Last August, roughly 200 Latino workers at a Marquez Brothers cheese production plant in Hanford (Kings County) voted to join Teamsters Local 517.  Marquez Brothers employees make on average $10/hour while Teamsters in nearby cheese plants average $21/hour.  The Marquez workers want equal pay for equal work.

Last week, three Assemblymembers traveled to Hanford to meet with Marquez Brothers workers and demonstrate their commitment for California Latinos to realize the American Dream.  Driving over eight hours to get there, Roger Hernandez, Chair of the Assembly Committee on Labor Employment; V. Manny Perez, Vice Chair of California Latino Legislative Caucus, and Lorena Gonzalez of San Diego met firsthand with a standing-room only crowd of Marquez workers.  They carried a letter signed by fourteen members of the Latino Legislative Caucus and the Assembly and Senate Labor committees expressing their strong support for the Marquez workers.

Marquez Brothers is one of the largest distributors of dairy products serving the Latino community in North America.  After their workers organized a union, the company responded by bringing in Littler Mendelson, a law firm that touts its ability to advise clients on “union avoidance” and “maintaining a union-free workplace.” One strategy Littler excels in involves a classic union-busting strategy: delay and decertify.  The moment the National Labor Relations Board (NLRB) certifies a new union in a workplace the clock starts ticking.  The workers have one year to get a first contract and the company delays that at all costs, because after one year a minority of workers can file a petition to decertify the union.  And that’s what happened at Marquez.  In fact, Marquez Brothers used the petition as a legal justification to withdraw union recognition from the workers.

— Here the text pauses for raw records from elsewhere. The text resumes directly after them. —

Simulation summary

formula, space group, system, theory, remark, result
"hydroxylated monoclinic ZrO2(-111), with 4.5 bridging OH per nm², after adsorbing 0.8 HF per nm²", -, "reaction HF(g) → HF(surface, split or whole), 1.33 nm² cell", r2SCAN+rVV10, "not checked against measurements; a rebuilt layer, which a real surface needn't reach", mean reaction energy (from zero up to this coverage) -1.80 eV
clean Cu(111) surface after uptake of 13.7 F atoms/nm², -, "reaction F(g) → F(surface), 0.66 nm² cell", rev-vdW-DF2//r2SCAN+rVV10, "r2SCAN+rVV10 missed its lab check; a rebuilt layer, which a real surface needn't reach", mean reaction energy (from zero up to this coverage) -3.77 eV
In occupying a single Si vacancy 4.2 Å below the MnP-type RhSi(011) surface with Si termination, -, axes b < a < c, rev-vdW-DF2, this method missed its lab check on pure metals, "substitution energy (In taken from gaseous InH3 minus 3/2 H2, Si returned to solid Si) -0.05 eV"
"amorphous Si3N4, surface groups: 4.3 NH2/nm² + 4.3 NH/nm²", -, "reaction [C2H3O2]* + Ru(EtCp)(dmpd) → dmpd* + [C2H3O2]Ru(EtCp) (Ru(EtCp)(dmpd) = (2,4-dimethylpentadienyl)(ethylcyclopentadienyl)ruthenium) at a full inhibitor layer of acetic acid (bound by AcOH + NH2* → C2H3O2* + NH3; 4.3 per nm²), less one molecule per cell,, 1.16 nm² cell, gas at 10 Pa", transition-state theory on optB88-vdW//r2SCAN+rVV10, "not checked against measurements; from a constrained structure, not a true saddle; its edge-sharing tetrahedra may be unusually reactive; one patch of a glass that a learned potential made; the slab has a lower form; with estimated vibrations", log10 of the rate constant of the reaction from the adsorbed state in s⁻¹ (250 °C) -32.7
Nb, "Im-3m, no. 229", "unsupported (110) film with a thickness of 3.05 nm, made, 13 atomic layers", RPBE on rescaled r2SCAN geometries, this method missed its lab check on elements' work functions, work function 4.36 eV
bilayer of MoSSe (Se-Mo-S from the bottom) on MoSSe (S-Mo-Se from the bottom) in AbA BaB stacking, -, "sites lettered from the bottom, anions in capitals", rev-vdW-DF2 with spin-orbit coupling, not checked against measurements, valence band maximum relative to the vacuum above (at Γ) -6.062 eV; share of the valence band maximum on layer 1 from the bottom 50 %; share of the valence band maximum on layer 2 from the bottom 50 %; conduction band minimum relative to the vacuum above (at 0.55 of the way from Γ to K) -4.820 eV; share of the conduction band minimum on layer 1 from the bottom 50 %; share of the conduction band minimum on layer 2 from the bottom 50 %
"AbA BaB stacking configuration of the H-MoSTe-on-MoSe2 bilayer (Te-Mo-S, Te facing MoSe2)", -, "sites lettered from the bottom, anions in capitals, strained to a common lattice", HSE06 on r2SCAN+rVV10 geometries, not checked against measurements, calculated band gap 0.9 eV
a-HfO2/a-SiO2 interface with a nearby oxygen vacancy, -, "0.3 Å into the amorphous HfO2 from interface 1, at a site bonded to 1 Hf + 1 Si, Fermi level at the VBM of amorphous HfO2, against O2 molecules", HISS, one site in one model; not checked against measurements, formation energy (charge +1) 2.89 eV; formation energy (charge 0) 5.81 eV
amorphous In-Ga-Zn oxide (In:Ga:Zn = 2:1:1), -, "In atom (bonded to 5 O; 3.26 Å from the defect) at interstitial H (charge -1; as H on metal; nearest metals Zn at 1.7 Å, Zn at 1.8 Å, In at 2.1 Å, In at 3.1 Å and In at 3.3 Å)", DFT-r2SCAN, "not checked against measurements; a learned potential made the glass; usually not the lowest form at this charge; without the cell's charged background, about 0.2 eV higher per unit of positive charge; with the core hole its sign may differ", initial-state In 1s binding-energy shift (relative to its element's mean in the defect-free film) 0.30 eV; initial-state In 1s binding-energy shift (relative to the same atom without the defect) 0.02 eV
BaSn5, P6/mmm, r2SCAN structure, r2SCAN+SOC, -, mean Fermi velocity 11.0 ×10⁵ m/s
gaseous AlMe(CH2SiMe3), -, name: methyl(trimethylsilylmethyl)aluminium, ωB97M-V//ωB97X-D3(BJ), not checked against measurements, adiabatic ionization energy (the cation is rearranged) 5.51 eV
tetragonal (P42/nmc) HfO2:Pb with Pb at a cation-site fraction of 9.38% and compensating V_O at an O-site fraction of 4.69%, -, "stress-free, one quasi-random Hf29Pb3O61 cell", r2SCAN+rVV10, "the tetragonal cell is distorted, and is tetragonal only on average", density 10.465 g/cm³; effective polar phonon frequency 244 cm-1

Not to be beaten, a majority of the Marquez workers responded by signing new union authorization cards and asking the NLRB for a new election. The election was scheduled for October 4th.  But with the government shutdown, the NLRB postponed the election.

In the year since they first organized, Marquez workers have faced a constant campaign of harassment and intimidation. In March, workers traveled to Sacramento to testify at a legislative hearing on employer intimidation, only to be followed by company management and Littler attorneys.  One of the workers was fired shortly after the hearing.  She was one of twenty union supporters fired since they organized.  Others have quit in the face of a constant barrage of harassment.  The NLRB has sided with the company in almost every case, despite a record of over 10 years of unfair labor practice charges against the company in multiple locations.  Yet the brave workers fight on for dignity and respect.

This whole episode reflects the complete breakdown in federal laws originally designed to encourage collective bargaining. But California has always been at the forefront in enacting state laws that protect and affirm the rights of workers to organize.  In 1975, Governor Brown (then in his first term) signed the California Agricultural Labor Relations Act establishing the right for farmworkers to collectively bargain, as they were excluded under federal labor laws.  This groundbreaking legislation included mandatory mediation in the event a first contract could not be reached.  This provision would guarantee Marquez Brothers workers a fair first contract if it existed under federal law.

This year, the California legislature continued it’s proud tradition of being on the cutting edge of labor law by passing three bills that protect workers from retaliation when they speak out about their wages and working conditions.

  • AB 263 (Hernández) will strengthen protections for immigrant workers by prohibiting immigration-related retaliation and holding employers
  • accountable when they exploit this vulnerable workforce.
  • AB 524 (Mullin) will clarify that an employer threatening to expose a worker’s immigration status is extortion and cannot be tolerated.
  • SB 666 (Steinberg) will strengthen underlying retaliation law to make sure that immigrant workers – and all workers – are protected.

Governor Brown, building upon his legacy as a champion for worker-friendly legislation, signed AB 524 and SB 666 into law.  AB 263 awaits his signature.